Which ingredient do you wish you could find kosher?
The ingredients I wish I could find pareve are a healthier pareve whipping cream and dolce de leche. I dream of pareve dolce de leche.
It’s been a crazy week, and you haven’t even given thought about what to make for Shabbat Dinner – what’s your go-to meal?
Beef Barley Soup, Garlic Chicken, rice, string beans with garlic, Orange Tea Cake (cover recipe from The Kosher Baker)
If you could only give one tip to a fellow kosher food enthusiast, what would it be?

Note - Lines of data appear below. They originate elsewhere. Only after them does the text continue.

N 1.336 10.687 6
N 8.015 10.687 6
Ti 6.011 11.355 6
Ti 12.691 11.355 6
N 4.008 12.023 6
N 10.687 12.023 6
Ti 2.004 12.691 6
Ti 8.683 12.691 6
Ti 0 0 8.112
Ti 6.679 0 8.112
N 4.676 0.668 8.112
N 11.355 0.668 8.112
Ti 2.672 1.336 8.112
Ti 9.351 1.336 8.112
N 0.668 2.004 8.112
N 7.347 2.004 8.112
Ti 5.343 2.672 8.112
Ti 12.023 2.672 8.112
N 3.34 3.34 8.112
N 10.019 3.34 8.112
Ti 1.336 4.008 8.112
Ti 8.015 4.008 8.112
N 6.011 4.676 8.112
N 12.691 4.676 8.112
Ti 4.008 5.343 8.112
Ti 10.687 5.343 8.112
N 2.004 6.011 8.112
N 8.683 6.011 8.112
Ti 0 6.679 8.112
Ti 6.679 6.679 8.112
N 4.676 7.347 8.112
N 11.355 7.347 8.112
Ti 2.672 8.015 8.112
Ti 9.351 8.015 8.112
N 0.668 8.683 8.112
N 7.347 8.683 8.112
Ti 5.343 9.351 8.112
Ti 12.023 9.351 8.112
N 3.34 10.019 8.112
N 10.019 10.019 8.112
Ti 1.336 10.687 8.112
Ti 8.015 10.687 8.112
N 6.011 11.355 8.112
N 12.691 11.355 8.112
Ti 4.008 12.023 8.112
Ti 10.687 12.023 8.112
N 2.004 12.691 8.112
N 8.683 12.691 8.112
Ti 4.658 0.639 10.223
Ti 0.669 1.993 10.231
Ti 7.36 1.999 10.234
N 5.345 2.669 10.244
Ti 3.334 3.328 10.228
Ti 10.016 3.358 10.232
N 1.33 4.017 10.236
Ti 12.652 4.649 10.209
Ti 6.017 4.705 10.224
Ti 2.048 6.035 10.21
Ti 8.672 5.964 10.225
N 0.004 6.672 10.226
Ti 4.673 7.317 10.22
Ti 11.346 7.366 10.211
N 9.346 8.01 10.233
Ti 0.671 8.691 10.206
Ti 7.354 8.683 10.229
N 5.35 9.348 10.241
Ti 3.348 10.01 10.212
N 1.335 10.702 10.232
Ti 6.03 11.383 10.222
N 10.684 12.039 10.203
Ti 2.029 12.725 10.222
N 6.679 0.005 10.261
Ti 11.347 0.681 10.266
N 2.671 1.342 10.259
N 9.351 1.329 10.256
N 12.018 2.669 10.263
N 8.01 3.997 10.264
N 4.011 5.333 10.267
N 10.682 5.35 10.264
N 6.683 6.681 10.265
N 2.677 8.019 10.252
N 12.022 9.354 10.257
Ti 10.024 10.052 10.265
N 8.015 10.679 10.263
Ti 12.65 11.346 10.259
N 4.011 12.015 10.267
Ti 8.683 12.653 10.261
N 13.354 13.351 10.25
Ti 5.333 2.668 12.209
Ti 1.337 3.991 12.218
Ti 0.002 6.696 12.185
Ti 9.355 8.039 12.212
Ti 5.349 9.34 12.208
Ti 1.329 10.682 12.204
Ti 0.001 0.04 12.282
N 4.658 0.672 12.308
N 11.359 0.693 12.334
Ti 9.352 1.346 12.284
N 0.675 2.019 12.305
N 7.334 2.006 12.298
N 3.332 3.326 12.316
N 10.017 3.352 12.308
N 6.009 4.656 12.304
N 12.698 4.701 12.284
N 1.989 6.014 12.315
N 8.681 6.011 12.303
N 4.679 7.356 12.312
N 11.373 7.371 12.277
N 0.675 8.683 12.281
N 7.348 8.685 12.315
N 3.335 10.001 12.28
N 10.007 9.96 12.327
N 6.021 11.333 12.302
N 12.73 11.346 12.334
Ti 10.689 11.967 12.33
N 2 12.692 12.326
N 8.66 12.685 12.319
Ti 3.994 5.352 12.539
Ti 10.698 5.368 12.538
Ti 2.669 8.023 12.547
Ti 3.991 12.013 12.53
Ti 6.69 13.342 12.535
Ti 2.672 1.33 12.63
Ti 12.013 2.697 12.561
Ti 8.007 3.99 12.611
Ti 6.697 6.664 12.568
Ti 12.058 9.337 12.57
Ti 7.995 10.674 12.666
O 6.63 0.137 14.347
O 10.742 5.704 14.34
O 4.018 11.722 14.335
O 2.636 1.297 14.443
O 12.074 2.804 14.364
O 8.008 3.915 14.408
O 4.002 5.207 14.359
O 6.698 6.735 14.378
O 2.564 7.998 14.372
O 12.287 9.333 14.394
C 10.659 11.691 14.371
H 0.473 4.894 14.546
O 7.956 10.665 14.465
O 13.302 0.16 14.577
O 9.372 1.412 14.567
H 10.833 7.719 14.705
H 3.95 9.701 14.667
H 5.067 1.341 14.863
H 1.298 3.334 14.913
H 4.197 3.26 14.941
H 5.525 10.485 14.922
H 6.682 2.066 15.007
H 9.261 6.948 15.03
H 0.879 9.608 14.971
H 2.141 6.175 15.149
C 10.354 6.818 15.105
C 4.442 10.601 15.06
H 13.198 11.035 15.082
C 6.106 1.145 15.165
C 4.538 4.262 15.244
H 5.634 4.292 15.166
H 0.799 7.342 15.19
C 13.224 9.949 15.238
C 0.568 4.075 15.262
C 1.89 7.222 15.325
H 4.991 7.294 15.339
H 6.276 8.517 15.269
C 10.022 0.988 15.429
C 6.076 7.445 15.411
C 12.547 0.216 15.458
C 12.574 3.441 15.502
O 10.658 11.469 15.517
H 2.07 12.985 15.477
C 2.645 0.546 15.632
H 9.67 4.021 15.574
C 8.598 4.231 15.638
H 3.667 0.226 15.834
H 11.859 4.207 15.821
H 8.477 5.305 15.791
C 7.81 11.2 15.754
H 8.417 12.106 15.841
H 6.776 11.525 15.885
H 0.952 4.505 16.19
H 12.645 2.699 16.302
C 4.107 10.703 16.536
C 6.138 0.751 16.629
H 11.853 6.541 16.623
C 10.77 6.672 16.558
Ru 11.118 0.105 16.659
H 1.066 1.616 16.667
C 4.092 4.521 16.671
C 2.285 7.613 16.735
C 12.929 9.635 16.692
H 9.215 9.855 16.704
H 3.029 10.812 16.672
C 2.108 1.329 16.812
H 8.191 2.426 16.775
C 7.999 3.496 16.82
H 3.008 4.445 16.758
C 6.599 7 16.765
H 7.53 9.324 16.768
C 8.183 10.191 16.819
H 5.534 13.22 16.8
H 6.921 3.649 16.89
H 6.448 5.93 16.901
H 7.667 7.204 16.86
H 3.357 7.469 16.876
H 13.028 8.567 16.887
H 2.052 8.657 16.939
H 11.911 9.936 16.938
H 7.158 0.534 16.952
H 2.694 2.233 16.979
H 4.387 5.516 17.001
H 10.292 5.815 17.035
H 4.599 11.553 17.01
H 10.504 7.573 17.115
H 4.424 9.794 17.052
H 5.741 1.557 17.25
H 4.54 3.789 17.349
H 0.26 10.174 17.347
H 1.758 6.991 17.463
H 6.078 7.527 17.57
H 2.171 0.71 17.712
H 8.451 3.886 17.738
H 8.064 10.638 17.809
C 11.472 1.537 18.22
H 10.751 2.347 18.24
H 12.51 1.831 18.325
C 9.732 13.263 18.432
H 8.974 0.676 18.489
C 12.061 12.595 18.524
H 9.399 12.242 18.58
H 13.108 12.848 18.637
C 11.08 0.243 18.733
H 11.793 11.556 18.68

Relaxed structures: Si0.96875Ge0.03125/Ge on Ge(001)

Each layer is strained to the substrate's lattice, and an alloy is one quasirandom cell.

A superlattice of the two layers (Ge49Si47), relaxed in r2SCAN:
96
Lattice="7.9903 0 0 0 7.9903 0 0 0 32.7725" pbc="T T T"
Si 3.997 0 0.671
Si 7.988 0 0.671
Si -0.001 3.995 0.674
Si 3.996 3.995 0.674
Si 1.998 0 1.973
Si 5.993 0 1.984
Si 1.998 3.995 1.982
Si 5.993 3.995 1.984
Si 1.998 1.992 3.291
Si 5.993 1.998 3.301
Si 1.998 5.998 3.291
Si 5.993 5.992 3.301
Si 0.005 1.994 4.611
Si 3.991 1.994 4.611
Si 0.005 5.996 4.611
Si 3.991 5.996 4.611
Si 0.001 0 5.936
Si 3.994 0 5.936
Si 0.026 3.995 5.914
Si 3.969 3.995 5.914
Si 1.998 0 7.253
Si 5.993 0 7.254
Si 1.998 3.995 7.251
Ge 5.993 3.995 7.253
Si 1.998 1.997 8.57
Si 5.993 1.972 8.592
Si 1.998 5.994 8.57
Si 5.993 6.018 8.592
Si 0.004 1.993 9.894
Si 3.991 1.993 9.894
Si 0.004 5.997 9.894
Si 3.991 5.997 9.894
Si 0.005 0 11.214
Si 3.99 0 11.214
Si 0 3.995 11.205
Si 3.995 3.995 11.205
Si 1.998 0 12.533
Si 5.993 0 12.524
Si 1.998 3.995 12.522
Si 5.993 3.995 12.522
Si 1.998 1.999 13.842
Si 5.993 1.998 13.839
Si 1.998 5.991 13.842
Si 5.993 5.992 13.839
Si -0.001 1.998 15.148
Si 3.996 1.998 15.148
Si -0.001 5.992 15.148
Si 3.996 5.992 15.148
Ge 0 0 16.508
Ge 3.995 0 16.508
Ge 0 3.995 16.509
Ge 3.995 3.995 16.509
Ge 1.998 0 17.929
Ge 5.993 0 17.929
Ge 1.998 3.995 17.929
Ge 5.993 3.995 17.929
Ge 1.998 1.998 19.344
Ge 5.993 1.998 19.344
Ge 1.998 5.993 19.344
Ge 5.993 5.993 19.344
Ge 0 1.997 20.759
Ge 3.995 1.997 20.759
Ge 0 5.993 20.759
Ge 3.995 5.993 20.759
Ge 0 0 22.174
Ge 3.995 0 22.174
Ge 0 3.995 22.173
Ge 3.995 3.995 22.173
Ge 1.998 0 23.589
Ge 5.993 0 23.589
Ge 1.998 3.995 23.589
Ge 5.993 3.995 23.589
Ge 1.998 1.998 25.005
Ge 5.993 1.998 25.005
Ge 1.998 5.993 25.005
Ge 5.993 5.993 25.005
Ge 0 1.997 26.42
Ge 3.995 1.998 26.42
Ge 0 5.993 26.42
Ge 3.995 5.993 26.42
Ge 0 0 27.836
Ge 3.995 0 27.836
Ge 0 3.995 27.835
Ge 3.995 3.995 27.835
Ge 5.993 0 29.25
Ge 5.993 3.995 29.25
Ge 1.998 0 29.251
Ge 1.998 3.995 29.25
Ge 1.998 1.998 30.665
Ge 5.993 1.998 30.664
Ge 1.998 5.992 30.665
Ge 5.993 5.992 30.664
Ge 3.996 1.998 32.085
Ge 7.989 1.998 32.085
Ge 3.996 5.992 32.085
Ge 7.989 5.992 32.085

Make homemade desserts – they are delicious and significantly healthier than packaged and even bakery desserts.
What’s next for Chef Paula Shoyer: Any more TV appearances? A new cookbook?
I am hoping for more TV appearances around Passover. I do have an idea for a great TV show. The next book is The Passover Baker and I am busy creating recipes people have never seen on Passover before such as black and white cookies.
- Spray oil containing flour or spray oil plus 2
- tablespoons flour for greasing and flouring pan
- ½ cup canola oil
- ¾ cup sugar
- ¼ cup honey
- 1 cup canned pumpkin purée (not pumpkin pie filling)
- 1 teaspoon pure vanilla extract
- 2 large eggs
- 1 cup all-purpose flour
- ½ cup whole wheat flour
- ½ cup spelt flour
- ½ teaspoon salt
- 1 teaspoon baking powder
- 1 teaspoon baking soda
- 1 teaspoon ground cinnamon
- 1 teaspoon ground ginger
- ½ teaspoon ground cloves
- ½ teaspoon fresh ground nutmeg
Preheat the oven to 350°F. Grease and flour a Bundt or tube pan.
In a large bowl, beat the oil, sugar and honey with a stand or hand-held electric mixer on medium-high speed until mixed. Add the pumpkin purée and beat again.
Use a silicone spatula to scrape down the bowl. Add the vanilla and eggs and mix well. Add the white, wheat and spelt flours, salt, baking powder, baking soda, cinnamon, ginger, cloves, and nutmeg. Mix all the ingredients together. Use a silicone spatula to scoop the batter into the pan and then smooth the top.
Bake for 45 minutes, or until a skewer inserted comes out clean.
Let cool for 10 minutes in the pan and then turn out onto a rack and let cool completely.